Inquisition Trial of Francisco Gómez Robledo, 1663-1664
- Apr 10
- 2 min read
Updated: Apr 22
Sargento mayor Francisco Gómez Robledo was one of six prisoners sent from New Mexico to stand trial before the Inquisition in Mexico City in 1663. He was charged with making heretical statements and for practicing Judaism. Several scholars and researchers have described Gómez’s background and ordeal to varying degrees of detail, but now the full details of his story are available.
UC Berkeley’s Cibola Project has published my transcription (in Spanish, with a Preface in English) of the entirety of his inquisition case file. It includes the testimony of 19 witnesses; details of his indictment and incarceration; and transcripts from his hearings before the Inquisition judges. Genealogists will be particularly interested in Gómez’s description of his ancestry and living relatives (folios 341r-346r). Check out the name index at the end of the document for a list of everyone mentioned throughout the case file.
The Inquisition accused Gómez under 19 articles of evidence, but they centered around four principal charges: 1) his heretical belief that the sacrament of baptism did not confer a spiritual kinship between the child and the priest, or between the parents and the priest; 2) his heretical belief that striking an image of Christ was not a sin; 3) his assumed support for the heretical belief of his cousin Diego Romero regarding the obligations of two people involved in an illicit relationship; and 4) for being a practicing Jew (based primarily on allegations against his father, Francisco Gómez, who had been a partisan of the governors).

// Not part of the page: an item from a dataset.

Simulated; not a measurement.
{"formula": "Zr2TaAu", "space_group": "Pmmm", "property": "optical response and colour of a metal", "method": {"name": "r²SCAN", "program": "dft", "known_error": "In our tests on 21 metals, its reflectance near 633 nm missed the measured one by 4 percentage points in the median, but by 19 to 28 in copper, TiN and AuAl₂, and in an earlier test by 38 in VN."}, "notes": ["The spectrum is that of independent particles, without local fields or spin–orbit coupling. The free electrons' damping isn't calculated, but taken as 0.1 eV. The transitions between bands are smeared by 0.1 eV, and their lifetimes, which would smooth peaks and dips, are left out.", "A reflectance is a flat surface's at normal incidence, and the colour is that of its mirror reflection in daylight. They and ε are means over polarisations. The film is free-standing and has that mean ε, and the sunlight is AM1.5G. The sphere is far smaller than the wavelength, and a value for a range is a mean over photon energy.", "r²SCAN puts the filled d bands of Au too high, so any transitions from them begin too low, in a true metal by some tenths of an eV.", "The lowest plasmon is taken as the first energy at which ε₁ rises through zero with an ε₂ under 2, or under 5 if that zero is sharp. The strongest peak of energy loss can lie far higher. Over 8 eV ε₁ often grazes zero, so the plasmon can be many eV wide, and another zero could have counted. Its energy hasn't been tested against measurement."], "structure": {"cell": {"a": 3.243, "b": 3.561, "c": 6.95}, "sites": [["Zr", "2q", 0, 0, 0.2467], ["Ta", "1f", 0.5, 0.5, 0], ["Au", "1h", 0.5, 0.5, 0.5]], "relaxed_in": "r²SCAN", "starting_structure": "a calculated one from the Alexandria database"}, "values": {"unscreened_plasma_energy_of_free_electrons_eV": 4.85, "least_unscreened_plasma_energy_over_polarisations_eV": 4.34, "polarisation_of_plasmon_and_onset": "along a", "lowest_plasmon_eV": 16.47, "interband_onset_eV": null, "reflectance_percent": {"450 nm": 52, "550 nm": 59, "633 nm": 61, "650 nm": 61}, "permittivity_at_633_nm": {"ε1": -5.3, "ε2": 25}, "interband_ε2": {"0.5 eV": 65, "0.75 eV": 53, "1 eV": 41, "1.25 eV": 32, "1.5 eV": 26, "2 eV": 24, "3 eV": 12, "5 eV": 11}, "plasmonic_quality_−ε1/ε2_at_633_nm": 0.21, "colour_CIELAB": {"L*": 81, "a*": 0, "b*": 6, "C*": 6}, "sunlight_absorbed_by_an_opaque_piece_percent": 38, "daylight_through_a_10_nm_film_percent": 22, "width_of_hyperbolic_range_eV": 0.0, "absorption_of_a_small_sphere_in_water_um2_per_um3": {"400 to 700 nm": 16, "700 to 1350 nm": 4.6}, "mean_interband_ε2_from_800_to_2500_nm": 41}, "ground_state": {"method": "r²SCAN", "program": "dft", "energy_above_hull_meV_per_atom": 87, "magnetic_order": "none"}, "notes_on_the_results": {"notes": ["The free electrons' plasma energy is 4.85 eV (5.6 along a, 4.4 along b and 4.3 along c). The plasmon is given for light polarised along a, where the crystal conducts best. That polarisation's ε₁ first rises through zero at 3.95 eV, but with an ε₂ of 11 that is too damped to count as a plasmon. The lowest zero that is sharp, or has little loss, is the plasmon at 16.47 eV.", "For light polarised along a, the ε₂ of the transitions between bands is already over 1 at 0.3 eV, the lowest energy that is looked at, so no onset is given. A clear window, in which it stays under 1 just above the plasmon, is looked for only where the plasmon lies under 5 eV.", "The absorption of a small sphere of it in water has no strong, clear peak between 0.5 and 5 eV, but rises to 49 μm² per μm³ by 5 eV. The sphere's plasmon needs ε₁ near −3.5 and a small ε₂.", "From 2.75 eV to 3.94 eV, ε₁ is negative for one polarisation and positive for another, and that is the widest of several such stretches. But to count as hyperbolic it has to be larger in size than ε₂ in both, and no such range is 0.05 eV wide. Within that stretch it comes nearest at 3.25 eV, where ε is −1.3 + 11i along a, 1.3 + 9.9i along b and 0.28 + 14i along c."]}, "run_times": {"this_property": ["r²SCAN single point with independent-particle optics (4 atoms, 720 k-points, 360-point k-mesh for the optics, 69 bands, k·p interpolation between the k-points): 39 s on 4 vCPUs (AMD EPYC)."]}}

Though the judges ultimately acquitted him of all charges, there are lingering doubts about whether or not the Gómez family descended from Jews who had recently converted to Christianity or if the Franciscan priests of New Mexico fabricated the accusations because they had an axe to grind with the Gómez family. For further reading about the persistence of Jewish traditions among descendants of Spanish Sephardic Jews in the Southwest, see Stanley Hordes’ book To the End of the Earth: A History of the Crypto-Jews of New Mexico (2005).